Manifest Reuse Across Snapshots diagram — Figure 2: Unchanged manifests are reused across snapshots — only new manifests are written per transaction.

Manifest File Compaction

Over time, a table accumulates many small manifest files — particularly if data is added in many small batches. Many small manifests slow down query planning (the engine must read each manifest separately) and metadata management.

Iceberg's rewriteManifests operation consolidates small manifest files into fewer, larger manifests while preserving all the file-level statistics. After rewriting, the engine reads fewer manifest files per query, reducing query planning latency. In Dremio, manifest rewriting is part of the automated table optimization — it runs automatically when manifest count exceeds configured thresholds.

Manifest Files and Data Skipping Effectiveness

The effectiveness of manifest file-based data skipping depends on the correlation between the queried columns and the physical data layout.

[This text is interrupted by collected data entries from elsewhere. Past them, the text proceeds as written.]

- otherwise H-covered Si(001)-2×1, with its top two layers of Ge, reaction Cl* + H* → HCl(g) (recombinative desorption) at the two atoms of one dimer (Ge-Cl and Ge-H), 2.36 nm² supercell: transition-state theory on HSE06-D3(BJ)//r²SCAN+rVV10 with a ωB97M-V cluster correction (remark: r2SCAN+rVV10 missed its lab check on barriers; the products lie above the transition state) log10(k/s⁻¹) at 400 °C -1.5, log10(k/s⁻¹) at 600 °C 1.9, log10(k/s⁻¹) at 800 °C 4.0, log10(k/s⁻¹) at 1000 °C 5.5
- bare Mo(110), reaction MoOCl4 → MoOCl4* (between the inhibitors) at a full inhibitor layer of butanal (bound by butanal → C4H7O* + ½ H2; 5.9 per nm²), less one molecule per cell,, 1.54 nm² cell: rev-vdW-DF2//r²SCAN+rVV10 (remark: not checked against measurements; the top may be a constrained point on the way into the layer) saddle-point energy relative to the isolated reactants -0.78 eV
- gas-phase dissociative electron attachment e⁻ + ZrCp2Me → ZrCp2 + CH3⁻: B2GP-PLYP-D3(BJ)//ωB97X-D3(BJ) (remark: not checked against measurements) reaction threshold energy from thermochemistry at 0 K 2.98 eV
- bare Ru(0001) surface, C atom (bonded to H, 2 C and Ru, and to Ru of the surface; one of 2 alike) of intact adsorbed RuCp2, adsorbate coverage of 0.99 per nm²: r²SCAN+rVV10 (remark: partly dissociated, with a bond stretched by over 18%; at best metastable, as a reacted form is lower) r(C-H) 1.19 angstrom, lower end of the C–C bond-length range 1.44 angstrom, largest bonded C–C distance 1.48 angstrom, r(C-Ru) 2.52 angstrom, length of the C-Ru bond to the substrate 2.13 angstrom, vertical distance above the highest heavy atom of the adsorbate-free surface 2.0 angstrom
- monoclinic zirconium tetrabromide (ZrBr$_4$) [#13]: optB88-vdW//rev-vdW-DF2 (remark: not checked against measurements; has imaginary modes) formation free energy at 200 °C including harmonic vibrational contributions, with solid Zr and Br$_2$ gas at 1 bar as reference states -1.432 eV per atom, formation free energy at 300 °C including harmonic vibrational contributions, with solid Zr and Br$_2$ gas at 1 bar as reference states -1.372 eV per atom, formation free energy at 400 °C including harmonic vibrational contributions, with solid Zr and Br$_2$ gas at 1 bar as reference states -1.313 eV per atom
- product complex of the gas-phase protolysis Rh(cod)Cp + N2H4 → Rh(NH2NH)(cod) + CpH, singlet; cod: 1,5-cyclooctadiene: PW6B95-D3(BJ)//ωB97X-D3(BJ) (remark: not checked against measurements) enthalpy minus the summed enthalpies of the isolated reactants, all at 298 K 93.7 kJ/mol
- vapor-phase elimination of atomic Cl from WH$_2$Cl$_3$ to give WH$_2$Cl$_2$: CCSD(T)//ωB97X-D3(BJ) (remark: not checked against measurements; a structure keeps a stray imaginary mode) ΔE$_{diss}$(0 K) 3.56 eV
- gas-phase reaction BiMe2(CF3) → BiMe2 + CF3: CCSD(T)//PBE0-D3(BJ) (remark: not checked against measurements) bond dissociation enthalpy at 298 K 225.0 kJ/mol
- rhombohedral ordered PbZr$_{0.5}$Ti$_{0.5}$O$_3$ [#160], antimony incorporated on the titanium sublattice (Sb$_{Ti}$): r²SCAN unpaired-electron count n$_{unp}$ at a net charge of +1 0.0, unpaired-electron count n$_{unp}$ at a net charge of 0 1
- elementary step CH$_3$C(CH$_2$)OH* + * → CH$_3$C(CH)OH* + H* on Rh(111): rev-vdW-DF2 TS C···H distance (bond cleavage) 1.59 angstrom, abs(ν$_{imag}$) at the TS, rigid slab 800 cm-1, net Bader charge of the adsorbate at the transition state -0.13 e, ΔZPE‡ (forward) -0.14 eV
- amorphous Al$_2$O$_3$ with 7.2 OH per 100 Å² of surface, reaction OH* + PhPO3H2 → C6H6O3P* + H2O (PhPO3H2 = phenylphosphonic acid), 1.11 nm² surface unit cell, gas-phase pressure of 10 Pa: transition-state theory on HSE06-D3(BJ)//r²SCAN+rVV10 (remark: r2SCAN+rVV10 missed its lab check on sticking probabilities; includes a surface proton's move; one patch of a glass that a learned potential made; the slab has a lower form; with estimated vibrations) k$_B$ T² d ln k/dT for the reaction from the adsorbed state at 250 °C 0.60 eV, log10 k$_{fwd}$ (k$_{fwd}$ in s⁻¹, adsorbed reactant) at 250 °C 8.5
- amorphous SiO$_2$ with 4.1 OH per 100 Å² of surface, reaction O-H* + Hf(MeCp)2Me2 → O-Hf(MeCp)Me2* + MeCpH (Hf(MeCp)2Me2 = dimethylbis(methylcyclopentadienyl)hafnium), 1.45 nm² surface unit cell, gas-phase pressure of 10 Pa: transition-state theory on ωB97M-V//r²SCAN+rVV10 (remark: r2SCAN+rVV10 missed its lab check on sticking probabilities; one patch of a glass that a learned potential made; the saddle may be that of another motion; the slab has a lower form; with estimated vibrations) log10 of the site-normalized net reaction rate in s⁻¹ at 150 °C, with competing channels neglected -5.4, log10 of the site-normalized net reaction rate in s⁻¹ at 250 °C, with competing channels neglected -4.8, log10 of the site-normalized net reaction rate in s⁻¹ at 350 °C, with competing channels neglected -4.4, log10 of the site-normalized net reaction rate in s⁻¹ at 450 °C, with competing channels neglected -4.1
- a-InGaZnO$_4$ functionalized with OH at 6.9 groups/nm², Cl atom (bonded to Si, and to Zn of the surface) of intact adsorbed Si2Cl6, adsorbate coverage of 0.86 per nm²: HSE06 ΔSCF on r²SCAN+rVV10 geometries (remark: its lab check passed, but had no case like this; one small patch, and a learned potential made the glass; the surface is metastable, as it has a lower form; at best metastable, as a reacted form is lower; a bond of the surface opens) BE(Cl 2p3/2) relative to E$_{vac}$ of the surface prior to adsorption (single-line experimental calibration) 203.74 eV
- Si–O bond-breaking reaction of SiH$_2$(SiH$_3$)-OH (a cluster representing silicon) with HF in water, with 3 extra explicit water molecules and 1 M etchant, via an associative route: PBE0-D3(BJ)/SMD//B3LYP-D4 (remark: this method missed its lab check) activation free energy at 25 °C (largest rise from the reactants or any earlier minimum) 54.2 kJ/mol, decadic logarithm of the Eyring–Polanyi rate per bond in s⁻¹ at 25 °C with etchant at 1 mol dm⁻³ 3.3
- gas-phase reaction Cd(NEtMe)2 → Cd(NEtMe) + NEtMe: CCSD(T)//PBE0-D3(BJ) (remark: not checked against measurements; the program warned about an electronic state) bond dissociation enthalpy at 298 K 293.7 kJ/mol
- amorphous HfO$_2$ with 6.7 OH per 100 Å² of surface, reaction O-H* + PH2(tBu) → O-PH(tBu)* + H2 (PH2(tBu) = (tert-butyl)phosphine), surface cell area 1.19 nm²: r²SCAN+rVV10 (remark: this method missed its lab check on barriers; one patch of a glass that a learned potential made; other bonds change too) reaction barrier from the adsorbed state 2.14 eV, saddle-point energy relative to the isolated reactants 1.13 eV
- gas-phase ion-pair formation e⁻ + VCl3(OEt) → VCl2(OEt)⁺ + Cl⁻ + e⁻: B2GP-PLYP-D3(BJ)//ωB97X-D3(BJ) (remark: not checked against measurements) reaction threshold energy from thermochemistry at 0 K 7.90 eV
- Mo + I dissociation channel of the isolated MoI molecule: B2GP-PLYP-D3(BJ)//ωB97X-D3(BJ) (remark: not checked against measurements; includes a large, rough spin-orbit shift) ΔE$_{diss}$(0 K) 2.74 eV
- dissociative ionization of gaseous TaH$_2$Cl into TaH$_2$ + Cl⁺ + 2 e⁻ by electron impact: r²SCAN-D4//ωB97X-D3(BJ) (remark: not checked against measurements; a ground state's spin is unsure) reaction threshold energy from thermochemistry at 0 K 18.30 eV
- gaseous pentacarbonyliron (Fe(CO)5), O atom (bonded to C; the lower in binding energy of 2 such; one of 3 alike), molecule in isolation: r²SCAN on r²SCAN+rVV10 geometries ground-state q$_{Bader}$(O) -1.14 e, final-state partial charge on O from Bader analysis, including the charge of the core hole -0.66 e
- Ge substituting for one Si atom at a depth of 5.3 Å in Si-terminated ZrSi$_2$(021), axes c < a < b: BEEF-vdW on rescaled rev-vdW-DF2 geometries (remark: the same calculation in rev-vdW-DF2 missed its lab check on pure metals) ΔE$_{sub}$ (Ge from Ge(s), Si to Si(s)) 0.14 eV
- (2×2)-O_fcc/Ir(111) at θ_O = 0.25, surface Ir atom (bonded to H, O and 9 Ir; 1.2 Å below the adsorbate-free surface's top heavy atom; one of 2 alike) beside reacted trisilylamine (split into H4NSi3 (on Ir and O) and 5 × H (on Ir)), adsorbate coverage of 0.98 per nm²: r²SCAN on r²SCAN+rVV10 geometries (remark: other products may be lower) ground-state q$_{Bader}$(Ir) 0.25 e, final-state partial charge on Ir from Bader analysis, including the charge of the core hole 0.08 e
- removal of one neutral bromine atom from MoClBr⁺ in vacuum to leave MoCl⁺: ωB97M-V//ωB97X-D3(BJ) (remark: not checked against measurements) ΔE$_{diss}$(0 K) 2.64 eV
- cleavage of chlorine from surface-bound SiCl$_3$, with SiCl$_2$ and Cl both staying adsorbed, on TaSi$_2$(10-12) terminated by silicon: optB88-vdW//rev-vdW-DF2 (remark: the same calculation in rev-vdW-DF2 missed its lab check) forward activation barrier from the adsorbed reactant 0.28 eV
- TiN(001)–amorphous ZrO$_2$–TiN(001) junction with O added at an areal density of 5.2 nm⁻², O atom (bonded to 1 Ti at 1.87 Å and 2 Zr at 2.14 to 2.25 Å; 2.0 Å into the amorphous ZrO2 from the electrode's outer plane) in a stack: LAK ΔSCF on r²SCAN geometries (remark: atoms' shifts narrowly missed their lab check; one small model of the interface; the shift's zero is unsure by a few tenths of an eV) O 1s core-level shift with respect to the mean binding energy in a-ZrO$_2$ 3–5.5 Å from the metal 0.13 eV
- ZrN [Fm-3m], free-standing 0.65 nm thick (110) film, 4 atomic layers, 300 K, current along [1-10]: PBEsol on rescaled r²SCAN geometries (remark: not checked against measurements; functionals differ widely on its moments) ballistic conductance normalised to width 6.36 G₀/nm, Sharvin conductance per unit cross section G$_{Sh}$/A 0.765 ×10¹⁵ S/m², ratio of ballistic conductance per cross-sectional area to that of the bulk 0.669, conductivity normalised by its bulk value at the same constant τ 0.410
- Al-terminated θ-CuAl2(100) with a flat, clean surface, cut leaving the top layer 1.09 Å over a (Al) layer, smallest surface repeat unit: PBEsol + Boltzmann transport (remark: the same calculation in r2SCAN missed its lab check on pure metals; the bare face reconstructs in a wider cell) 1 − p, with p the Fuchs specularity parameter (0 for specular reflection) 0.343, excess resistivity × film thickness per surface, thick-film limit, mean over current directions 4.85 μΩ cm nm, excess resistivity × film thickness per surface, thick-film limit, for current flow along [001] 3.47 μΩ cm nm, excess resistivity × film thickness per surface, thick-film limit, for current flow along [010] 6.22 μΩ cm nm, degree of diffuse electron scattering 1 - p without relaxation (0 when purely specular) 0.372, Δρ·d per surface, thick-film limit, p = 0 14.14 μΩ cm nm
- an isolated pair of neutral B and P atoms, lowest electronic state found, relative to the separate atoms: scalar-relativistic PBE0 (remark: not checked against measurements) pair interaction energy at an interatomic distance of 1.3 Å 1.349 eV, pair interaction energy at an interatomic distance of 1.4 Å -1.024 eV, pair interaction energy at an interatomic distance of 1.5 Å -2.434 eV
- aqueous cleavage of the Si-O bond of Si(CH3)3-OSi(OH)3 (a cluster model of a silylated oxide or low-k film) by water (helped by H3PO4), 3 additional explicit water molecules, 1 M etchant, direct pathway without adduct formation: ωB97M-V/SMD//B3LYP-D4 (remark: this method missed its lab check) complexation free energy at 25 °C (reactant complex minus separated reactants) 31.6 kJ/mol, ΔG‡ relative to separated reactants (Si-O forming, Si-O breaking, 2 H transfers, 25 °C) 94.2 kJ/mol, Gibbs free energy of the product complex relative to the separated reactants at 25 °C 22.9 kJ/mol
- magnesium oxide (MgO), arsenic at an interstitial site (As$_{i}$), in the most stable geometry along its diffusion pathway: r²SCAN (remark: not checked against measurements) lowest principal value of the defect elastic dipole, q = -1, Fermi energy at the valence-band maximum (expansion positive) 37.2 eV, intermediate principal component of the defect elastic dipole in charge state -1, Fermi energy at the valence-band maximum, positive for a defect that expands the host 44.4 eV, maximum eigenvalue of the elastic dipole tensor P$_{ij}$ for q = -1 and E$_F$ = E$_{VBM}$ (positive = expansive) 44.4 eV
- non-crystalline In–Ga–Zn oxide with [In]:[Ga]:[Zn] = 1:3:6, Ga atom (with a share of the trapped electrons; neighbours O at 1.86, 1.89 and 1.90 Å; nearest metal Ga at 2.51 Å; 1.67 Å from the defect) at an O vacancy (charge 0; the missing O was bonded to 1 In, 2 Ga and 1 Zn; nearest metals Ga at 1.7 Å, Ga at 1.7 Å, Zn at 1.8 Å, In at 2.7 Å and Ga at 3.2 Å): r²SCAN (remark: a learned potential made the glass) excess s-electron population in the atomic sphere over that of the same atom in the absence of the defect 0.07
- gaseous n-C3F7OCF=CF2, name: perfluoro(propyl vinyl ether): binary-encounter-Bethe (BEB) theory on Hartree-Fock orbitals with an ωB97M-V threshold (remark: not checked against measurements) total electron ionization cross section at 12 eV 0.138 Å², total electron ionization cross section at 15 eV 0.395 Å², total electron ionization cross section at 20 eV 1.16 Å², total electron ionization cross section at 30 eV 5.54 Å², total electron ionization cross section at 50 eV 11.7 Å², total electron ionization cross section at 70 eV 14.7 Å²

When rows with similar column values are co-located in the same files (via Z-ordering or sort ordering), the per-file min-max statistics are narrow — the engine can skip most files. When rows are randomly distributed across files, min-max statistics span wide ranges, and few files can be skipped.

This is why compaction with sort ordering or Z-ordering is so important: it creates data files with narrow, well-targeted min-max statistics. Manifest files faithfully record these statistics, enabling query engines to leverage the sorted layout for aggressive pruning.

Summary

Iceberg manifest files are the metadata layer that makes petabyte-scale query performance possible in the data lakehouse. By recording per-file column statistics for millions of data files, manifests enable a two-level pruning hierarchy that eliminates the vast majority of storage reads before any data is accessed. Manifest reuse across snapshots makes transaction commits fast; manifest compaction keeps query planning efficient as tables grow. Understanding manifest files is key to understanding why well-maintained Iceberg tables can answer queries in seconds over petabytes of data.